Small illiquid markets, and there were few as small and as illiquid as the Irish pound market, invited ingenuity, as the briefly popular Irish pound ‘hedge’ market illustrated (an episode in the life of the Irish pound recalled in this issue by Sean Grace, in his article as incoming president of the IACT on page 15).

But ingenuity of a kind that really provided people with the precisely focused solutions they wanted or needed were all too rarely available, simply because the market was not there to support the idea.

Now, with our fledgling euro currency market, with its unaccustomed depth, the range of options that will be available are very exciting. FINANCE will, accordingly, have more to explore than ever in the new euro environment opening up for Irish corporates.

Treasury is not the only aspect of the euro, of course, although it features strongly in this issue, notably with a number of articles on the nuts and bolts of the new ECB and euro money markets, by Dermot Hardy of FTI on page 8, and Patrick O’Sullivan of AIB on page 30.

Just in case you have been in the ‘wait and see camp’, like many companies, and have postponed your really strategic decisions, there is no time like the present to begin really getting to grips with the real decisions to be made on euro implementation. On page 17 we review a series of major publications available from the ‘Big Five’ accountancy firms to help guide your way through the process.

One by-product of the euro is the disappearance of monetary policy as a feature of national economic policy. This leaves fiscal, and tax matters even more important than ever - note the rise of fraught debates on the issue of tax harmonisation in Europe - coinciding with the approach of the euro.

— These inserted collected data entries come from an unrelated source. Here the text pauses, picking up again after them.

Zn 8.524 2.765 10.932
O 8.691 7.062 10.879
O 0.022 0.265 11.022
In 10.843 0.837 11.01
O 5.656 5.233 10.998
Ga 2.264 3.057 11.14
O 1.795 4.834 11.068
In 12.213 10.924 11.193
In 4.787 0.843 11.289
O 6.655 2.008 11.46
O 6.308 12.261 11.539
In 12.428 4.715 11.698
Ga 5.419 6.872 11.903
In 10.455 7.912 11.922
Zn 2.819 11.058 11.931
O 3.898 2.784 11.962
O 3.046 0.11 12.136
O 2.452 8.934 12.141
Ga 0.835 7.933 12.155
O 0.976 2.674 12.441
In 5.932 3.717 12.375
O 9.522 1.538 12.509
O 8.036 4.101 12.542
Zn 8.258 6.007 12.546
O 12.281 9.022 12.565
O 8.81 9.213 12.566
O 11 11.977 12.698
In 7.521 0.435 12.848
O 0.952 11.286 12.809
In 1.018 0.542 12.858

A periodic cell (Ga24HIn24O96Zn24, charge -1), relaxed in r2SCAN:
169
Lattice="12.8664 0 0 0 12.8664 0 0 0 12.8664" pbc="T T T"
Zn 2.415 5.496 0.009
O 0.62 6.242 0.019
O 4.043 6.436 0.105
O 11.277 11.673 0.198
O 6.753 6.841 0.374
O 9.716 6.67 0.572
Zn 9.684 10.605 0.726
O 11.614 4.283 0.828
Zn 8.963 2.986 1.017
Zn 8.126 8.021 1.099
Ga 3.142 9.147 1.07
Zn 10.661 0.44 1.19
O 8.223 11.714 1.228
Ga 0.192 3.286 1.427
In 0.079 10.23 1.392
Zn 3.779 12.628 1.401
O 4.979 1.208 1.481
O 12.396 1.461 1.522
In 3.526 2.734 1.501
O 5.267 4.055 1.501
O 1.948 4.18 1.483
O 3.888 10.785 1.476
O 2.215 0.987 1.647
O 7.835 1.559 1.695
Ga 10.609 5.554 1.738
Zn 5.057 6.358 1.854
O 1.569 8.817 2.003
O 4.33 8.301 2.241
O 10.955 9.863 2.166
Zn 6.226 2.329 2.33
O 9.206 4.443 2.336
O 11.317 6.734 2.92
Zn 7.912 12.654 2.899
O 10.171 0.07 3.035
O 8.259 8.448 2.981
O 0.347 11.632 3.07
In 0.75 0.916 3.232
O 3.659 5.842 3.244
In 4.975 10.224 3.167
Ga 2.117 4.675 3.333
O 6.57 6.223 3.345
O 0.48 3.313 3.404
Zn 11.268 11.43 3.416
Ga 7.834 4.837 3.479
In 10.252 8.523 3.586
O 6.123 11.875 3.565
O 3.4 3.241 3.737
In 2.621 7.777 3.683
O 6.611 3.45 3.798
O 1.164 6.178 3.812
Zn 4.953 4.634 4.063
Ga 6.983 7.848 4.197
O 3.189 10.11 4.37
Ga 12.343 6.666 4.497
Zn 1.736 11.266 4.476
O 8.039 0.676 4.696
O 5.721 9.041 4.71
O 2.17 0.439 4.787
In 10.091 1.141 4.851
O 12.255 1.147 4.879
O 10.684 10.296 4.879
O 0.123 8.421 4.985
Zn 3.57 1.813 5.074
Ga 12.433 3.264 5.08
O 10.542 3.147 5.154
O 8.353 4.979 5.209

Thus tax for the Irish economy becomes even more important than ever. It is therefore even more important than ever that tax policy is got right, and on that front, the Budget speech of last month raises a number of questions that are a cause for concern. Pat O’Brien and a number of his colleagues in the KPMG Tax Monitor (on page 27) rightly focuses in on a range of these concerns, as does Gearoid Griffin of PricewaterhouseCoopers in his post Budget analysis on page 6. Certainly the possibility (if possibility it is) that the Minister is signalling moves to negate the effect of the corporation tax reductions through the backdoor through a traded income surcharge is alarming to those who have taken satisfaction, and some justifiable national pride indeed, in the stance adopted by the Government on the corporation tax issue in the EU. Of concern, too, is the implication of the move towards standard rating (coinciding with the maintenance of penal marginal rates of tax - of over 50 p.c. effectively) , and the possibility, suggested in the KPMG Tax Monitor, that this over time could have the result of making taxation an
issue of little relevance to an increasing percentage of the electorate.